To me, measuring profits has always been a better yardstick than the size of our budgets. There is little point in developing a $10,000 accounting system to track 10 cent pencils.
I credit much of my success to how well these teams performed. While knowing your team and supporting them in times good and bad are critical, defining a culture and setting expectations are equally essential. Communication is the key — there should be no surprises. If I’m in the loop, I’m on your team.
I find the most important question I can ask to start a meeting is simply, “Whaddya got?”
That question forces my team members to be well informed in their area of operation and to bring value to the table. Knowing the question is coming also encourages everyone to be in the game, and on their game, and triggers knowledge sharing among the team.
My team learns that only two possible responses will prompt my immediate scorn.
“Nothing.” Then why are you here?
And the worst: “Can I be honest with you?” Oh, so you haven’t been honest with me before?

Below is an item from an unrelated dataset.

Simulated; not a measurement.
{"material": "amorphous SiO₂/largely crystalline HfO₂ with an oxide layer of 75% Ta and 25% Lu", "family": "dipole layers between amorphous silica and largely crystalline hafnia", "design": {"dopant": "Lu", "codopant": "Ta", "share": 75}, "added_cations_1e14_per_cm2": {"Lu": 1.81, "Ta": 5.44}, "method": "Learned potentials made this structure. NEP89 quenched the two films, and PET-MAD relaxed them, and then, with every mass set to 25 u, melted the middle of the stack at 5000 K, held it at 3200 K for 4.5 ps, cooled it to 1400 K in 9 ps and then to 100 K, and relaxed it. r²SCAN at 500 eV (PAW, Γ point, dipole correction) then relaxed it for up to 12 steps, towards 0.12 eV/Å. Atoms tagged 0 stayed where the potentials put them, and those tagged 2 moved as one body. The undoped stacks' and crystalline oxides' values were calculated beforehand in the DFT code, with the same PAW files. A threshold shift is the vacuum step of a blank, which is the same stack with a layer of HfO₂, less this stack's.", "check_against_measurements": "This method missed its check: for six elements, differences between mean shifts were 0.32 V off, where 0.25 was allowed and predicting no change gives 0.44. That supports a large change's direction, and not its size. The other quantities are unchecked. No measured shift was compared for Lu.", "limits": "There is no silicon channel, gate metal or fixed charge, and the layer was put at the interface by hand. The potentials have no explicit long-range electrostatics. PET-MAD's energies favour large dipoles more than r²SCAN's do, so it probably exaggerates differences between layers. The slab's free faces can set its gap. The melt's height is fixed by an assumed volume for each oxide, which the added thickness mostly repeats.", "note": "This is one small glass. Its step scatters from glass to glass by 0.6 to 1.2 V, depending on the layer, so only the mean of many is a prediction. A state's shares are as the DFT code divides it among the atoms, and another division would give other shares.", "zero_of_the_shifts": "The blank only adds HfO₂ to HfO₂, which should shift nothing, yet its vacuum step lies 0.26 ± 0.05 V from that of the stack with no layer, for an unknown cause. So the zero of these shifts is unsure by about that much, and those from the blank were mostly more negative than the measured ones.", "threshold_shift_of_all_cells_V": {"mean": 0.035, "standard_error": 0.078, "cells": 127, "mean_from_the_stack_with_no_layer": 0.296}, "r2SCAN": {"vacuum_step_hafnia_less_silica_eV": -1.724, "slab_gap_eV": 3.462, "highest_filled_state_shares": {"O": 0.94, "Si": 0.06, "Hf": 0.0, "Lu": 0.0, "Ta": 0.0}, "lowest_empty_state_shares": {"O": 0.34, "Si": 0.0, "Hf": 0.06, "Lu": 0.01, "Ta": 0.59}, "threshold_shift_V": 0.296, "largest_force_left_eV_per_angstrom": 0.102, "dopants": {"Lu": {"effective_coordination_number": 4.84, "oxygen_bond_angstrom": 2.189, "share_of_its_oxygens_on_Si": 0.18, "share_of_its_oxygens_on_Hf": 0.45}, "Ta": {"effective_coordination_number": 4.81, "oxygen_bond_angstrom": 1.927, "share_of_its_oxygens_on_Si": 0.12, "share_of_its_oxygens_on_Hf": 0.5}}, "Si_O_Si_bridges": 47, "oxygens_on_one_Si": 3, "O_O_bonds": 0}, "structure_from_the_learned_potentials": {"cell_angstrom": [10.5, 10.5, 30.0], "elements": "O Si Si Si O O O Si O O O Si Si O Si O Si Si Si O Si O O Si O O O Si Si O O O O O Si O O Si O O Si O O O O Si O O Si O O O O Si O Si O O O Si Si O O Si O O O O O O O O O O O O O O O Hf O O O Hf O O O Hf O O Hf O Hf O O O O Hf O O O Hf O O Hf O O Hf Hf Hf O O O Hf O Hf O O O O O Hf Hf Hf Hf O O O Hf Hf O O Hf O O O Hf Hf Hf O Hf O O O O Lu O Ta O O O Ta O O O O Ta O O O O O Lu Ta Ta O O O Ta O", "tags": "00111100000110111001000110100110001110100111110011010100111110001101111012212111111212121221211121122221122121122121221212122111122212221121222111111111111111111111111111", "positions_angstrom": [[3.377, 3.662, 6.092], [4.443, 4.417, 7.076], [7.162, 6.564, 9.251], [3.701, 1.05, 13.302], [7.495, 6.929, 12.442], [1.168, 6.672, 12.116], [4.053, 10.207, 8.541], [3.452, 9.07, 7.538], [10.32, 10.194, 5.905], [0.429, 7.787, 7.189], [9.6, 4.135, 7.403], [3.53, 8.65, 12.174], [4.693, 10.18, 10.001], [0.727, 4.237, 5.448], [6.064, 2.703, 11.892], [3.716, 0.711, 10.773], [0.772, 8.056, 11.47], [1.226, 7.245, 8.537], [0.24, 4.218, 8.522], [1.234, 4.333, 12.118], [5.361, 7.169, 7.02], [0.87, 9.965, 8.36], [9.397, 2.346, 5.415], [8.258, 8.108, 11.571], [0.895, 1.005, 10.284], [4.699, 8.564, 6.634], [7.291, 1.719, 11.439], [9.644, 3.925, 5.816], [10.428, 0.563, 9.036], [1.981, 9.12, 11.805], [8.971, 0.272, 9.791], [4.219, 6.012, 6.953], [7.773, 5.666, 8.048], [6.551, 6.678, 6.028], [2.286, 1.478, 10.952], [5.169, 3.187, 10.68], [10.242, 3.69, 9.977], [0.819, 9.331, 6.86], [5.057, 1.89, 12.901], [2.749, 7.837, 8.375], [1.814, 3.294, 6.295], [8.142, 7.636, 9.992], [2.308, 1.47, 12.607], [4.078, 9.894, 13.266], [6.794, 4.044, 12.533], [2.441, 5.669, 12.304], [6.019, 4.172, 6.683], [0.948, 5.666, 8.633], [7.581, 0.307, 10.657], [6.233, 0.108, 9.77], [9.992, 1.498, 7.782], [9.788, 8.423, 12.001], [1.41, 1.772, 5.884], [3.809, 3.899, 10.173], [2.364, 9.515, 6.409], [7.235, 5.285, 6.538], [0.269, 4.277, 15.383], [2.558, 2.908, 10.32], [0.62, 7.882, 9.877], [10.266, 3.978, 11.629], [7.51, 5.377, 11.847], [4.112, 3.984, 8.6], [5.928, 7.349, 8.548], [10.37, 1.303, 6.201], [6.75, 5.507, 10.41], [9.623, 2.786, 12.615], [1.483, 3.366, 7.893], [7.558, 9.573, 11.73], [4.54, 8.837, 10.888], [9.098, 5.122, 11.754], [3.432, 5.205, 11.043], [8.346, 4.826, 5.422], [10.257, 1.547, 18.845], [3.439, 5.334, 22.768], [10.438, 0.083, 22.765], [8.739, 1.479, 20.972], [6.938, 7.861, 22.578], [5.211, 4.071, 20.703], [3.459, 6.979, 19.105], [3.479, 8.376, 20.486], [5.277, 6.77, 20.935], [1.736, 1.456, 20.637], [9.717, 1.717, 15.446], [10.439, 3.86, 24.153], [5.376, 9.311, 20.472], [8.687, 2.566, 24.525], [7.033, 1.489, 19.012], [1.688, 1.196, 23.047], [9.233, 8.415, 16.649], [5.188, 7.818, 24.533], [3.439, 3.858, 24.15], [7.311, 1.055, 14.315], [5.19, 1.195, 23.047], [1.596, 9.205, 20.575], [1.529, 6.72, 20.933], [5.009, 0.387, 16.96], [3.437, 2.607, 22.564], [8.674, 0.256, 19.371], [5.182, 1.489, 20.89], [1.692, 5.006, 24.584], [3.438, 0.08, 22.762], [8.689, 6.452, 23.065], [1.688, 2.566, 24.518], [3.436, 9.95, 19.117], [1.814, 5.552, 19.318], [8.689, 10.262, 24.581], [10.439, 5.336, 22.772], [6.973, 8.087, 20.526], [10.438, 9.115, 24.16], [1.512, 0.076, 18.912], [7.235, 9.418, 18.487], [5.189, 2.565, 24.519], [10.431, 2.611, 22.566], [8.844, 5.232, 18.926], [5.189, 5.005, 24.583], [10.357, 8.1, 20.484], [10.43, 7.862, 22.579], [8.686, 7.819, 24.54], [1.724, 6.043, 17.279], [6.937, 2.609, 22.565], [6.837, 6.982, 18.861], [8.688, 1.199, 23.05], [6.913, 2.914, 20.466], [5.191, 6.447, 23.061], [6.94, 3.858, 24.153], [6.822, 4.372, 18.88], [8.612, 9.295, 20.806], [10.233, 9.519, 18.928], [5.288, 0.318, 19.014], [3.439, 9.114, 24.157], [6.941, 5.334, 22.77], [1.69, 10.261, 24.578], [0.048, 2.854, 20.467], [5.188, 10.261, 24.579], [1.686, 7.819, 24.532], [8.69, 5.007, 24.585], [5.113, 5.61, 19.169], [3.52, 2.931, 20.446], [6.939, 9.113, 24.159], [1.739, 4.001, 20.771], [1.689, 6.448, 23.061], [6.94, 0.081, 22.765], [3.436, 7.859, 22.576], [8.707, 6.675, 20.81], [2.794, 3.708, 16.261], [0.116, 2.804, 17.003], [3.737, 1.256, 14.919], [1.789, 5.226, 15.45], [10.372, 6.86, 18.753], [7.713, 3.851, 15.054], [4.093, 2.003, 18.687], [6.879, 4.269, 16.767], [3.54, 7.145, 12.646], [3.441, 4.436, 18.963], [5.554, 5.594, 17.076], [8.63, 3.629, 17.53], [3.737, 2.103, 16.735], [0.941, 7.046, 15.219], [1.976, 1.428, 17.348], [2.765, 5.168, 13.859], [0.207, 4.257, 18.819], [8.156, 6.042, 16.994], [5.737, 10.36, 15.062], [7.502, 7.879, 17.157], [0.533, 7.688, 16.931], [5.524, 2.963, 16.572], [1.613, 9.077, 17.272], [6.443, 8.5, 15.809], [8.586, 2.399, 14.214], [8.748, 3.943, 20.514]]}, "structure_after_r2SCAN": {"cell_angstrom": [10.5, 10.5, 30.0], "elements": "O Si Si Si O O O Si O O O Si Si O Si O Si Si Si O Si O O Si O O O Si Si O O O O O Si O O Si O O Si O O O O Si O O Si O O O O Si O Si O O O Si Si O O Si O O O O O O O O O O O O O O O Hf O O O Hf O O O Hf O O Hf O Hf O O O O Hf O O O Hf O O Hf O O Hf Hf Hf O O O Hf O Hf O O O O O Hf Hf Hf Hf O O O Hf Hf O O Hf O O O Hf Hf Hf O Hf O O O O Lu O Ta O O O Ta O O O O Ta O O O O O Lu Ta Ta O O O Ta O", "tags": "00111100000110111001000110100110001110100111110011010100111110001101111012212111111212121221211121122221122121122121221212122111122212221121222111111111111111111111111111", "positions_angstrom": [[3.377, 3.662, 6.092], [4.443, 4.417, 7.076], [7.174, 6.574, 9.246], [3.882, 0.966, 13.275], [7.582, 6.931, 12.439], [1.234, 6.68, 12.148], [4.053, 10.207, 8.541], [3.452, 9.07, 7.538], [10.32, 10.194, 5.905], [0.429, 7.787, 7.189], [9.6, 4.135, 7.403], [3.599, 8.618, 12.11], [4.73, 10.166, 9.978], [0.727, 4.237, 5.448], [6.148, 2.732, 11.875], [3.769, 0.674, 10.792], [0.823, 8.046, 11.474], [1.226, 7.245, 8.537], [0.24, 4.218, 8.522], [1.301, 4.356, 12.071], [5.361, 7.169, 7.02], [0.87, 9.965, 8.36], [9.397, 2.346, 5.415], [8.309, 8.117, 11.551], [0.935, 0.985, 10.296], [4.699, 8.564, 6.634], [7.379, 1.759, 11.396], [9.644, 3.925, 5.816], [10.428, 0.563, 9.036], [2.047, 9.105, 11.778], [8.993, 0.251, 9.791], [4.219, 6.012, 6.953], [7.773, 5.666, 8.048], [6.551, 6.678, 6.028], [2.333, 1.438, 10.989], [5.21, 3.204, 10.69], [10.261, 3.669, 9.963], [0.819, 9.331, 6.86], [5.214, 1.826, 12.864], [2.749, 7.837, 8.375], [1.814, 3.294, 6.295], [8.163, 7.657, 9.974], [2.447, 1.417, 12.658], [4.217, 9.811, 13.184], [6.819, 4.078, 12.546], [2.525, 5.668, 12.238], [6.019, 4.172, 6.683], [0.948, 5.666, 8.633], [7.612, 0.319, 10.653], [6.263, 0.119, 9.772], [9.992, 1.498, 7.782], [9.836, 8.434, 11.996], [1.41, 1.772, 5.884], [3.841, 3.885, 10.166], [2.364, 9.515, 6.409], [7.235, 5.285, 6.538], [0.758, 4.152, 15.374], [2.615, 2.87, 10.363], [0.633, 7.868, 9.889], [10.344, 3.96, 11.597], [7.574, 5.374, 11.852], [4.112, 3.984, 8.6], [5.928, 7.349, 8.548], [10.37, 1.303, 6.201], [6.814, 5.518, 10.419], [9.819, 2.672, 12.512], [1.483, 3.366, 7.893], [7.589, 9.578, 11.728], [4.588, 8.79, 10.811], [9.152, 5.065, 11.787], [3.444, 5.247, 10.922], [8.346, 4.826, 5.422], [10.835, 1.367, 18.733], [4.062, 5.162, 22.653], [11.061, -0.089, 22.65], [9.355, 1.304, 20.859], [7.561, 7.689, 22.463], [5.818, 3.909, 20.607], [4.068, 6.809, 19.012], [4.111, 8.212, 20.376], [5.892, 6.616, 20.835], [2.341, 1.278, 20.531], [10.145, 1.526, 15.332], [11.062, 3.688, 24.039], [5.998, 9.166, 20.358], [9.31, 2.394, 24.41], [7.635, 1.333, 18.91], [2.311, 1.024, 22.933], [9.773, 8.256, 16.565], [5.811, 7.646, 24.418], [4.062, 3.686, 24.036], [7.622, 0.87, 14.244], [5.813, 1.023, 22.933], [2.218, 9.026, 20.469], [2.122, 6.533, 20.814], [5.538, 0.254, 16.831], [4.06, 2.435, 22.449], [9.274, 0.083, 19.258], [5.798, 1.325, 20.779], [2.315, 4.834, 24.47], [4.061, -0.092, 22.647], [9.311, 6.28, 22.95], [2.311, 2.394, 24.404], [4.05, 9.755, 18.991], [2.427, 5.377, 19.194], [9.312, 10.091, 24.467], [11.062, 5.164, 22.657], [7.584, 7.926, 20.419], [11.06, 8.943, 24.045], [2.128, -0.105, 18.807], [7.833, 9.279, 18.351], [5.812, 2.393, 24.405], [11.054, 2.439, 22.452], [9.478, 5.05, 18.789], [5.812, 4.833, 24.468], [10.971, 7.926, 20.373], [11.052, 7.69, 22.464], [9.309, 7.648, 24.425], [2.324, 5.946, 17.183], [7.56, 2.437, 22.45], [7.36, 6.874, 18.734], [9.311, 1.027, 22.935], [7.523, 2.755, 20.357], [5.814, 6.275, 22.946], [7.563, 3.686, 24.038], [7.426, 4.231, 18.791], [9.221, 9.128, 20.692], [10.851, 9.336, 18.826], [5.887, 0.16, 18.889], [4.062, 8.942, 24.042], [7.564, 5.162, 22.655], [2.313, 10.089, 24.464], [0.662, 2.675, 20.344], [5.81, 10.089, 24.465], [2.309, 7.647, 24.417], [9.313, 4.835, 24.471], [5.715, 5.454, 19.077], [4.13, 2.768, 20.343], [7.562, 8.941, 24.044], [2.343, 3.83, 20.653], [2.312, 6.276, 22.947], [7.562, -0.091, 22.65], [4.059, 7.687, 22.462], [9.302, 6.509, 20.68], [3.339, 3.578, 16.151], [0.66, 2.583, 16.859], [4.063, 1.089, 14.9], [2.288, 5.075, 15.376], [10.967, 6.691, 18.645], [8.161, 3.679, 14.926], [4.673, 1.822, 18.603], [7.443, 4.129, 16.687], [3.613, 7.121, 12.597], [4.055, 4.263, 18.85], [6.133, 5.466, 16.986], [9.203, 3.462, 17.395], [4.282, 1.98, 16.658], [1.45, 6.911, 15.143], [2.533, 1.313, 17.3], [3.05, 5.02, 13.677], [0.824, 4.067, 18.679], [8.718, 5.88, 16.92], [6.051, 10.131, 14.903], [8.028, 7.732, 17.035], [1.096, 7.575, 16.846], [6.051, 2.845, 16.521], [2.213, 8.956, 17.134], [6.937, 8.36, 15.713], [8.94, 2.17, 14.142], [9.37, 3.768, 20.381]]}, "run_times": ["melt and quench of 2 cells with the learned potential PET-MAD, 64 runs (170 atoms): 3,289 to 6,056 s each on 4 vCPUs (AMD EPYC, Intel Xeon).", "r²SCAN relaxation, 127 runs (170 atoms): 133 to 1,243 s each on 16 vCPUs (AMD EPYC, Intel Xeon).", "HSE06 single point, 4 runs (170 atoms): 658 to 1,104 s each on 16 vCPUs (AMD EPYC, Intel Xeon)."]}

Whenever a new team member invariably ventures into this territory, the more senior members wince, knowing how I will respond. More often than not, they posed the very same question at one time.
Junior or senior, young or old, all my team members are held to the same standard, and learn to bring value to the table each meeting. Communication should know no age boundaries.

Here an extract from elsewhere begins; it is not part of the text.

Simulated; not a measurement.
{"formula": "MgNiGe3", "space_group": "Cmmm", "property": "orbital make-up of the electronic states", "method": {"name": "r²SCAN, with Löwdin's projections of the states", "program": "our DFT code", "known_error": "In our tests on 61 crystals, our DFT code and VASP agreed within 0.05 eV on a centre and 1 point on a share nine times in ten, but another choice of orbitals often changes a share by 10 to 60% of itself, and typically moves a centre by 0.1 eV, or by 0.3 for an early metal's d and 0.7 for a metal's p."}, "notes": ["Our DFT code projects the states on free atoms' orbitals, made orthogonal by Löwdin's method, and our own script averages over energy, so counts and shares are approximate.", "A shell's centre is the mean energy of the middle 80% of its filled states, over all its element's atoms, and its marks are the means around their 10% and 90% points. Its count includes its share of the bonds, so a formally empty shell has one too.", "Energies are from the Fermi level, and states are counted down to −12 eV, or −17 for Ge 4s and Ge 4p. A shell may have gaps between its marks, so its centre is a mean and needn't be a level. Weight in a distant band can pull a mark far out, and the centre too.", "Densities of states are of both spins, and are converged to about 5%, except beside narrow peaks and in dips. Those at the Fermi level are averaged over about 0.1 eV, so beside a steep edge they take in its tail.", "The rest of the states lies in shells that aren't named, such as most elements' outer s, or in no orbital, as between the atoms. Most metals' empty p shells aren't projected on, so their neighbours' counts and shares take in part of that weight."], "structure": {"cell": {"a": 3.934, "b": 21.851, "c": 4.011}, "sites": [["Mg", "4i", 0, 0.1632, 0], ["Ni", "4j", 0, 0.3873, 0.5], ["Ge", "4i", 0, 0.4432, 0], ["Ge", "4j", 0, 0.0567, 0.5], ["Ge", "4j", 0, 0.2835, 0.5]], "relaxed_in": "r²SCAN", "starting_structure": "a guess, made by putting other elements into a known structure and scaling its cell"}, "values": {"filled_shells": {"Ni 3d": {"electrons_per_atom": 8.9, "centre_eV": -2.69, "lower_mark_eV": -4.2, "upper_mark_eV": -1.3}, "Ge 4s": {"electrons_per_atom": 1.5, "centre_eV": -9.13, "lower_mark_eV": -12.1, "upper_mark_eV": -3.8}, "Ge 4p": {"electrons_per_atom": 3.0, "centre_eV": -3.98, "lower_mark_eV": -9.0, "upper_mark_eV": -1.0}}, "states_at_the_fermi_level_per_eV_per_atom": 0.26, "mean_states_per_eV_per_atom_in_ranges_from_the_fermi_level": {"−1.5 to 0 eV": 0.4, "−0.3 to 0 eV": 0.26, "0 to 0.3 eV": 0.26, "0 to 1.5 eV": 0.32}, "shares_at_the_fermi_level_percent": {"Ge 4p": 55, "Ni 3d": 26, "Ge 4s": 10, "the rest": 10}, "states_at_the_fermi_level_per_eV_per_atom_of_its_element": {"Ni 3d": 0.33, "Ge 4s": 0.042, "Ge 4p": 0.24}}, "ground_state": {"method": "r²SCAN", "program": "our DFT code", "energy_above_hull_meV_per_atom": 126, "magnetic_order": "none"}, "notes_on_the_results": {"notes": ["Within 1.5 eV of the Fermi level the density of states, per eV and atom and averaged over about 0.1 eV, is highest (0.57) at the lower end of that range. Within 1.5 eV of the Fermi level it is lowest (0.25) at −0.05 eV."]}, "run_times": {"this_property": ["Our DFT code, r²SCAN single point with density of states (10 atoms, 9×9×9 k-mesh, 4,624-point k-mesh for the density of states): 48 s on 16 vCPUs (AMD EPYC)."]}}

I thrive on surrounding myself with bright, young minds. The ability to learn and adapt is critical to ongoing success. Being able to count on full participation and the candor of the team is critical to that process.
It wasn’t so long ago when I was in my 80s, running a major operation and bragging about the average age of my team being 35, and someone joked, “Yeah, but when Pickens is gone it will be 25.”
Part of leadership is taking risks and building confidence in yourself. Urging those qualities in your team is just as important. You have to serve many apprenticeships throughout your life. Show me somebody who isn’t willing to serve an apprenticeship, and I’ll show you somebody who won’t go far.
In corporate America, those who lack confidence surround themselves with people who continually stroke their egos. With my teams, strong people found their apprenticeships to be surprisingly short.
Leadership is the quality that transforms good intentions into positive action; it turns a group of individuals into a team. I learned early, in business as well as politics, that people love a leader. They like decisive action.
You lead by example. You don’t run over your personnel but you don’t pump them up with false praise either. And one of the most important lessons I could imprint upon these young minds was the old Boy Scout motto, “Be prepared.”
When I am on the road, I am careful to block out several times each day to call into the office and work my way through the team. Each conversation begins the same: “Whaddya got?”
Someone once told me that I would have made a great editor because I was always checking around the various beats of our operation to accumulate information and sniff out trends. The goal is to mine the details, and not waste anyone’s productive time — all of which puts me in a better position to lead.
That’s essential in good business. It has worked well for me.